The different priority factors are each normalized to the highest available value of the factor (thus becoming a number between 0.0 and 1.0) and then multiplied with their corresponding weights:

  • PriorityWeightJobSize: 1,000
  • PriorityWeightAge: 10,000
  • PriorityWeightQOS: 10,000
  • PriorityWeightFairshare: 100,000
  • PriorityWeightPartition: 1,000,000

The priority factors of a job, multiplied with their corresponding weights, are the summed up, the nice value is subtracted, and the result becomes the job’s priority. Since some of the underlying values change over time, such as Age or Fairshare, this calculation is periodically updated. One can view the job’s priority, as well as the individual factors, with the command sprio.

Fairshare

cf: https://slurm.schedmd.com/fair_tree.html

Fairshare is a mechanism that tries to prioritise jobs of users which have, so far, been under-served by the machine. For that, it calculates a fairshare value between 0.0 and 1.0 for each job, which then goes into the priority calculation of the job (see above).

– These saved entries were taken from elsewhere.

DFT results

GGA-PBEsol predicts that B4 Cu2 Mo1 [Immm, No. 71] (+1.5% strain applied along the [010] axis) has a calculated band gap Eg of 0.0 eV.
PBEsol+DMFT predicts that Ba1 Cu3 O4 [Cmmm, No. 65] (-2.25% strain applied along the [100] axis) has a largest long-lived d-shell local moment in the paramagnetic state of 0.442 μ_B, a highest instantaneous on-site magnetic moment of the d electrons of 0.903 μ_B and a quasiparticle mass enhancement of 3.017.
PBEsol+DMFT gives In1 Pd1 Sn1 [R3m, No. 160] a largest long-lived d-shell local moment in the paramagnetic state of 0.000 μ_B, a highest instantaneous on-site magnetic moment of the d electrons of 0.656 μ_B and a quasiparticle mass enhancement of 1.006.
r²SCAN gives Sn3SiO8 [C222] a cell volume per atom of 12 Å³ per atom.
r2SCAN+D3(BJ) gives Pd1 Te6 V2 [C2/m, No. 12] a heat of formation of -0.4 eV per atom.
GGA-PBEsol gives Ta2C [I4/mcm] a calculated band gap Eg of 0.0 eV. Measurements on Ta2C (hexagonal L'3 type, P63/mmc) find a band gap of 0 eV (a metal, no gap).
r²SCAN gives TiWNi2Si2 [P21/m] (at 5 GPa) a cell volume per atom of 12 Å³ per atom.
rVV10 gives Nb2Sn3Se10 [C2/m] a cell volume per atom of 26 Å³ per atom.
PET-OMat-S (machine-learned potential) predicts that Ga2 In1 N1 Sb2 [Cm, No. 8] has a cell volume per atom of 24 Å³ per atom.
r²SCAN predicts that As2 Ba1 Ge1 O8 [C2/m, No. 12] ((001)-plane biaxial strain: +0.8%) has an a of 8.171 Å, a length of lattice vector b of 5.381 Å, a c of 7.776 Å, a crystallographic density Dx of 4.755 g/cm³, a mean nearest-neighbour (NN) spacing of 1.796 Å and a shortest As–X distance (X in the first shell) of 1.669 Å.
LDA gives C₅H₁₀N₁₀O₂ [P1̄, No. 2] (under an applied pressure of 0.5 GPa) (remark: doubtful) a reciprocal of the direction-averaged inverse hole effective mass of 4.796 m₀.
GGA-PBEsol predicts that La2Pt3Pd4 [Fmmm] has a density of states within about 0.2 eV of the Fermi energy of 0.492 states/eV per atom.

On the GWDG HPC cluster cluster, the “Fair-Tree” algorithm is used. This algorithm ensures that if an entire tree branch is underserved to a different branch (i.e. NHR users compared to SCC users), all entries of that tree branch get a higher priority.

In the “Fair-Tree” algorithm, the Level FS value is calculated for each user association, based on the usage that this association has compared to its siblings in the tree. The Level FS value is then used to rank all associations in a list, with the highest Level FS value first. The highest-ranked association will receive a Fairshare value of 1.0, and all other associations a Fairshare value of their rank, divided by the total number of associations.

To calculate the Level FS value for a association, the formula is LF = S / U, where S is the normalize share value (i.e. the shares of the current association divided by all the shares of the current association and its siblings in the tree) and U is the normalized usage value (i.e. the usage of the current association divided by sum of the usage of the current associations and its siblings in the tree).

For more information on the algorithm, see https://slurm.schedmd.com/fair_tree.html

One can view the Level FS value, the shares (NormShares U and RawShares S) and the Fairshare value with the command sshare -l.